=== ACTIVITY LIST ===
**1)** Using the email thread about teamd and LACP, answer these questions briefly.
(a) Which runner was teamd configured with?
(b) In which function are all LACPDU frames received when a port has state disabled?
(c) What does team_handle_frame() return for an enabled LACP port?
**2)** Check each statement against the email thread about teamd and LACP. Reply yes if it agrees or no if it does not, and quote the exact words that decide it.
(a) The port is disabled once LACP has reached an agreement.
(b) LACPDUs can be received again after the LACP timeout.
(c) For a disabled port, team_handle_frame() returns RX_HANDLER_EXACT.

=== EXCERPTED TEXT ===

══════════

On 21 February 2014 03:42, Flavio Leitner <fbl@redhat.com> wrote:
>
> On Thu, Feb 20, 2014 at 09:41:57PM -0300, Flavio Leitner wrote:
> > On Thu, Feb 20, 2014 at 09:27:17PM -0300, Flavio Leitner wrote:
> > > On Thu, Feb 20, 2014 at 09:11:00PM -0300, Flavio Leitner wrote:
> > > > On Thu, Feb 20, 2014 at 04:23:21PM +0100, Jonas Johansson wrote:
> > > > > Hi,
> > > > >
> > > > > I have configured teamd witch the lacp runner. When a port has state
> > > > > disabled, all LACPDU frames are received in lacpdu_recv(), but when LACP
> > > > > has reached an agreement (state "current") the port will become enabled and
> > > > > LACPDU frames are no longer received by the port. After the LACP timeout
> > > > > the state will be changed to "expired" and the port will be disabled and
> > > > > LACPDUs can be received again.
> > > > >
> > > > > In the kernel driver, team.c, the team_handle_frame() will return
> > > > > RX_HANDLER_EXACT when a port is disabled and RX_HANDLER_ANOTHER for an
> > > > > enabled LACP port. This means that the a enabled port will divert all
> > > > > traffic to the team device, which teamd (using lacp) isn't listening to.
> > > > >
> > > > > I made a kernel patch which seems to work. Thoughts?

══════════

=== DATA RECORDS ===
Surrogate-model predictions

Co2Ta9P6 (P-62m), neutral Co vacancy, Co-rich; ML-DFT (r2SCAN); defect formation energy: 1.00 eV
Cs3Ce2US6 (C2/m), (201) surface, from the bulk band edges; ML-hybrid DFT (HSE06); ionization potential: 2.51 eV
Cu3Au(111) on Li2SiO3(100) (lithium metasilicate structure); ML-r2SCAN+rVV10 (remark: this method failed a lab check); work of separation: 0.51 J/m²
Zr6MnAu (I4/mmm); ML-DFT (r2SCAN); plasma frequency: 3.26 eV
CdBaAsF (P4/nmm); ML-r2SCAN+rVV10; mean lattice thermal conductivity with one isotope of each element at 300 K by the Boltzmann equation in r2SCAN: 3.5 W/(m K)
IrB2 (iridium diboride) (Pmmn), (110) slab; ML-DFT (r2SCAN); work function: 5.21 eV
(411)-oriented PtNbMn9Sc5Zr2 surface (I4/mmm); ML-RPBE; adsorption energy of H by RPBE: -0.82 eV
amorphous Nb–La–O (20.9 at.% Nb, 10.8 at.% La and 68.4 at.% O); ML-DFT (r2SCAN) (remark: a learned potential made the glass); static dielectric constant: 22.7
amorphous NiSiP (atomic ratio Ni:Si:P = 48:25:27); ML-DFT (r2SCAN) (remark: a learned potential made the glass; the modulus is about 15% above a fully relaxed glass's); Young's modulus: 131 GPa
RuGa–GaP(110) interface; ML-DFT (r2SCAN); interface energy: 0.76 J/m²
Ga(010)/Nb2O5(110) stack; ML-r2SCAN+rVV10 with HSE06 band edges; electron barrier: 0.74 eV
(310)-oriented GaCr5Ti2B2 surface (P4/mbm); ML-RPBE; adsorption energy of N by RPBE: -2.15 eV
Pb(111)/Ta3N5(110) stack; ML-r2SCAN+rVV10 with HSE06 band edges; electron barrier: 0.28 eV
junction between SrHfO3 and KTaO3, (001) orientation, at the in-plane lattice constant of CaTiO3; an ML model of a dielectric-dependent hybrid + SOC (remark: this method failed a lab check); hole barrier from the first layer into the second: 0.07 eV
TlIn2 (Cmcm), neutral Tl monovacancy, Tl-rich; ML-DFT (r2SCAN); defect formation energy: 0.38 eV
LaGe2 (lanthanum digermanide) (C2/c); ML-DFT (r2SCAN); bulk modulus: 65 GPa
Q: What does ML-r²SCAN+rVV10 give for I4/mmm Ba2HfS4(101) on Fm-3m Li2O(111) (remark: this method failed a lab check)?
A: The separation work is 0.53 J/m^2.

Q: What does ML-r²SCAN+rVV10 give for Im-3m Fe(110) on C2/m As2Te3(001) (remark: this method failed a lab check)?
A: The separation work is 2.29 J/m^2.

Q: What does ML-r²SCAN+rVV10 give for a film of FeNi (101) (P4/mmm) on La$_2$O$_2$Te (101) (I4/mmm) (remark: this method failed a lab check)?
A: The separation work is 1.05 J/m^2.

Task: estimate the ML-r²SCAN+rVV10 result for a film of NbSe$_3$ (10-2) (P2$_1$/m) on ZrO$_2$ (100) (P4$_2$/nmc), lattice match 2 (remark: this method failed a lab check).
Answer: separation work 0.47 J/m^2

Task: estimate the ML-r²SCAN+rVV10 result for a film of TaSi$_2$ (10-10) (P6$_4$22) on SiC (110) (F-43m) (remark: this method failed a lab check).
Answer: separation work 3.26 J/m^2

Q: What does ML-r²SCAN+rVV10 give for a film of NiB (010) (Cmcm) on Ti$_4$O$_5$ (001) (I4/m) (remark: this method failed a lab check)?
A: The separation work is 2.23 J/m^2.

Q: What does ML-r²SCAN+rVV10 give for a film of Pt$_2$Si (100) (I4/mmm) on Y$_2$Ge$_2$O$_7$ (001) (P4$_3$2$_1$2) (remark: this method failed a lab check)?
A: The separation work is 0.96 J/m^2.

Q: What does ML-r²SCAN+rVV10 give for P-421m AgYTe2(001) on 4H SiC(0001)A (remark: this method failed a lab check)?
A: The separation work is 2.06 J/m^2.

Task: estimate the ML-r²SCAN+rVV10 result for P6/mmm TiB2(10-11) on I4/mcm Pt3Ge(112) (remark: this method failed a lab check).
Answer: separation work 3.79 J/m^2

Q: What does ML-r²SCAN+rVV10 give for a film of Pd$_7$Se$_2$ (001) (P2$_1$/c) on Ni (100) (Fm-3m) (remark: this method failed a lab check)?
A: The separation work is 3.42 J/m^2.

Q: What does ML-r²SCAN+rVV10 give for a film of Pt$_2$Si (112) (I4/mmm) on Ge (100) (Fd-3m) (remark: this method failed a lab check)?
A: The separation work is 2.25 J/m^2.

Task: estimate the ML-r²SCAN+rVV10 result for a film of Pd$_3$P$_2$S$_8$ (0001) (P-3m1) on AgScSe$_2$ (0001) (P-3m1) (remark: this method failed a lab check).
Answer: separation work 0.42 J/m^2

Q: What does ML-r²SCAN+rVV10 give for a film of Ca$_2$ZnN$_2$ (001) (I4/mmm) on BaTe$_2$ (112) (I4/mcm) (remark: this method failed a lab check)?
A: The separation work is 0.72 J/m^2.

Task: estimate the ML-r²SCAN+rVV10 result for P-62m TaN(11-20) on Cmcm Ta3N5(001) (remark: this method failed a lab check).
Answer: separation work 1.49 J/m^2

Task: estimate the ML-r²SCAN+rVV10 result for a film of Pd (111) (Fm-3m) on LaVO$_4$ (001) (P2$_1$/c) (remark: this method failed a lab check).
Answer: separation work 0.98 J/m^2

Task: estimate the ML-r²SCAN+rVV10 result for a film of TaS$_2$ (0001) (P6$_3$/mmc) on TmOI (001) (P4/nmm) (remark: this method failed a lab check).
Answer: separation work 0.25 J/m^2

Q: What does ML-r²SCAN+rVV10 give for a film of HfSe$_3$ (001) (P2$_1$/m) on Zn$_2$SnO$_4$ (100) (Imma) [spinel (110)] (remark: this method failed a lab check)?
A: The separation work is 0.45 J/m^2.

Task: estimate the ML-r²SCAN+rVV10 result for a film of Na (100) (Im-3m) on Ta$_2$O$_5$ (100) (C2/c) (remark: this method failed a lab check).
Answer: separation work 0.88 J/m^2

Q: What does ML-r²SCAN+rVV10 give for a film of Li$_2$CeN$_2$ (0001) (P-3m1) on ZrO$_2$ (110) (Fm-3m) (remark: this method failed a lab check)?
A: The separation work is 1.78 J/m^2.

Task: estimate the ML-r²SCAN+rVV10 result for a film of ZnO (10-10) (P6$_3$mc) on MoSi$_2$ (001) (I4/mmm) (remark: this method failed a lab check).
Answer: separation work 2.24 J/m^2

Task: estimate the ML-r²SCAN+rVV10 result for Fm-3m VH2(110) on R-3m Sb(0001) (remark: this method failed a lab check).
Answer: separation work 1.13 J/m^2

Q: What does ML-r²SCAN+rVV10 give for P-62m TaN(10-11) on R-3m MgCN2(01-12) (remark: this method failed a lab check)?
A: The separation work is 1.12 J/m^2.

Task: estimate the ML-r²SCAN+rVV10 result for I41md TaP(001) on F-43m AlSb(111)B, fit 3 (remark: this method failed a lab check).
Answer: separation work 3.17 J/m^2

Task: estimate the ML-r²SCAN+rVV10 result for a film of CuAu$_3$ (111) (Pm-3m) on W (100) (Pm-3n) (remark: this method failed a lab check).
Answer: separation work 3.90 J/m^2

══════════

=== EXPECTED OUTPUTS ===
**1)**
(a) The lacp runner
(b) lacpdu_recv()
(c) RX_HANDLER_ANOTHER

**2)**
(a) No: "the port will become enabled"
(b) Yes: "LACPDUs can be received again"
(c) Yes: "RX_HANDLER_EXACT when a port is disabled"